Category / MOONDOG The late, eccentric composer called Moondog was well-known to New Yorkers in the 60s and 70s. Tall, long-braided, wearing a Viking hat and lederhosen, he stood in the Times Square area publicizing and selling his compositions, which were all strict canons. In the later part of his life his work actually began to be performed and recorded in Europe and America.
Buddhist Text Ted strongly identified with the elephant as a totemic animal.
Setback This poem, originally written in England in 1974, had for a title “Setback: Che.” The third line read, “Che was wounded in the foot” instead of “He was wounded in the foot.”

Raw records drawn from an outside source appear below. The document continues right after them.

Within r2SCAN ΔSCF on r2SCAN+rVV10 geometries, an O atom (bonded to H and C, and to Zr of the surface; donating an H bond to O) of intact adsorbed EtOH on hydroxylated monoclinic ZrO$_2$($\bar{1}$11) surface (4.5 bridging OH/nm²) (surface concentration Γ = 0.75 nm⁻²) (remark: not checked against measurements; a bond of the surface opens) is found to have a core-level O 1s binding-energy shift (relative to O bonded to H and C in gaseous EtOH) of -1.56 eV, an initial-state part of the O 1s shift (relative to O bonded to H and C in gaseous EtOH) of 0.74 eV and a final-state (screening) part of the O 1s shift (relative to O bonded to H and C in gaseous EtOH) of -2.30 eV.
An O atom (bonded to 4 Hf at 2.07 to 2.53 Å; 5.2 Å into the amorphous HfO2 from the interface) in a stack of HfO$_2$ on the In-terminated InAs(001) surface was studied in r2SCAN ΔSCF on HSE06 geometries (remark: atoms' shifts narrowly missed their lab check; one small model of the interface), where its ΔBE(O 1s) vs. the amorphous HfO$_2$ interior mean equals -0.42 eV.
Within r2SCAN ΔSCF, an O atom (of a hydroxyl; neighbours In at 2.14 Å (which has 6 O), In at 2.19 Å (6 O), In at 2.39 Å (6 O); H at 0.989 Å; 0.99 Å from the defect) at an O vacancy holding two H (charge +2; as one H on metal and a hydroxyl; the missing O was bonded to 4 In; nearest metals In at 2.0 Å, In at 2.1 Å, In at 2.4 Å, In at 2.6 Å and In at 3.5 Å) in a-InZnO (In:Zn = 1:1) (remark: a learned potential made the glass; without the cell's charged background, about 0.2 eV higher per unit of positive charge) is found to have an O 1s core-level binding energy shift relative to the O average in the defect-free film of 1.33 eV.
The point defect N$_{\mathrm{O}}$ in cuprous oxide (Pn$\bar{3}$m) (charge -1, atom: O with 4 Cu at 1.83 to 1.87 Å, 3.7 Å from the defect) was studied in r2SCAN ΔSCF (remark: such values missed their lab check), where its O 1s core-level shift (CLS) referenced to the ideal bulk crystal equals -0.57 eV, its initial-state component of the oxygen 1s XPS chemical shift, referenced to the defect-free host equals -0.57 eV and its core-hole screening component of the oxygen 1s XPS chemical shift vs. the defect-free crystal equals 0.00 eV.
germanium-I, Sr$_{\mathrm{Ge}}$ center / HSE06 (remark: an unsure finite-size correction; not converged with the cell's size; a charge may not be stable; unreliable, as a larger cell changes the relaxation energy greatly; this method missed its lab check on levels) / mean energy of the phonons coupled to electron capture by a center of charge -1: 15 meV
diamond cubic elemental silicon, Re$_{\mathrm{Si}}$ center / HSE06 (remark: unreliable, as a larger cell changes the relaxation energy greatly) / mean energy of the phonons coupled to electron capture by a center of charge 0: 43 meV
ZB gallium(III) arsenide, K$_{\mathrm{Ga}}$ center / HSE06 (remark: a charge may not be stable; unreliable, as a larger cell changes the relaxation energy greatly) / mean phonon energy of the q → q + 1 hole-capture transition with q = -2: 15 meV
wurtzite CdSe [P63mc], Ti on Cd's site / DD-RSH-CAM (remark: unreliable, as a larger cell changes the relaxation energy greatly; this method missed its lab check on levels) / mean phonon energy of the q → q + 1 hole-capture transition with q = 0: 23 meV
zinc-blende Ge$_{0.5}$Si$_{0.5}$ [F-43m, cubic], Mn$_{\mathrm{Ge}}$ center / HSE06 (remark: unreliable, as a larger cell changes the relaxation energy greatly; this method missed its lab check on levels) / mean energy of the phonons coupled to electron capture by a center of charge 0: 33 meV
zinc-blende indium(III) phosphide [F-43m, cubic], Au$_{\mathrm{In}}$ center / r2SCAN+rVV10 with HSE06 band edges (remark: unreliable, as a larger cell changes the relaxation energy greatly) / mean energy of the phonons coupled to electron capture by a center of charge 0: 24 meV
romarchite (stannous oxide), Ta$_{\mathrm{i}}$ center / DD-RSH-CAM (remark: an unsure finite-size correction; a lower state may be missing; a charge may not be stable; unreliable, as a larger cell changes the relaxation energy greatly; this method missed its lab check on levels) / mean phonon energy of the q → q + 1 hole-capture transition with q = +1: 44 meV
cubic aluminium antimonide, W$_{\mathrm{Al}}$ center / DD-RSH-CAM (remark: unreliable, as a larger cell changes the relaxation energy greatly) / mean energy of the phonons coupled to electron capture by a center of charge +1: 23 meV
2H-tungsten(IV) selenide, Be$_{\mathrm{W}}$ center / r2SCAN+rVV10 with HSE06 band edges (remark: a lower state may be missing; unreliable, as a larger cell changes the relaxation energy greatly) / mean phonon energy of the q → q + 1 hole-capture transition with q = -2: 10 meV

[GGA-PBE] Tb3Ta2B10 [P6/mmm, no. 191]: shear modulus μ = 198.9 GPa, Young's modulus (Y) = 455 GPa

Kinks In the 70s, Ted was asked to write a poem about the British rock group the Kinks for a special “Kinks” issue of the Milk Quarterly, edited by Peter Kostakis. This poem was Ted’s contribution.
Near the Ocean The poem obviously refers to Robert Lowell’s book by the same name and is about reading Lowell’s book in bed, though it might also refer to being in bed with a crabby partner. This is one of sever
al references to Lowell in Ted’s poetry. Though Ted could not help having a smart mouth, he respected and admired Lowell and his work.
(Untitled) It’s Morning! In a Blue River contains an untitled (undemarcated) sequence of poems, written in 1979, composed of “Untitled (It’s Morning!),” “Air,” “Untitled(Keep my . . .),” “Amsterdam,” “A True Story,” “On St. Mark’s Place,” “Just Friends,” and “For Rosina.” Ted participated in the One World poetry festival in Amsterdam in 1978 and during the same trip collaborated with the Swiss artist Rosina Kühn on a set of poems / paintings. These poems are his texts from that collaboration.
UNCOLLECTED SHORT POEMS
Laments, Winter, Think of Anything, Out the Second-Floor Window, and Life in the Future These five poems were first printed in So Going Around Cities. The remaining poems in this section have never been printed in books and were kept in manuscript folders. Most of the poems date from between 1968 and 1972.
Think of Anything In this collaboration with Robert Creeley, the “Rose of Sharon” refers to a woman named Sharon DeVries, and “Grand Valley” is Grand Valley, Michigan, where Ted and Creeley were participating in a poetry festival.
Poem (to Tom Clark) Ted’s poetry tended to have a communal focus, even be a communal activity (the collaborations, the dedications and personal references). The short epigrammatic poem is traditionally amenable to this focus. The short poem may also “speak to” a particular person, on the grounds that that person will understand it. “Poem (to Tom Clark),” which is a list of titles by Evelyn Waugh, is dedicated to Clark because he would “get it,” but also because Tom Clark’s name contributes another name to a texture of title and name.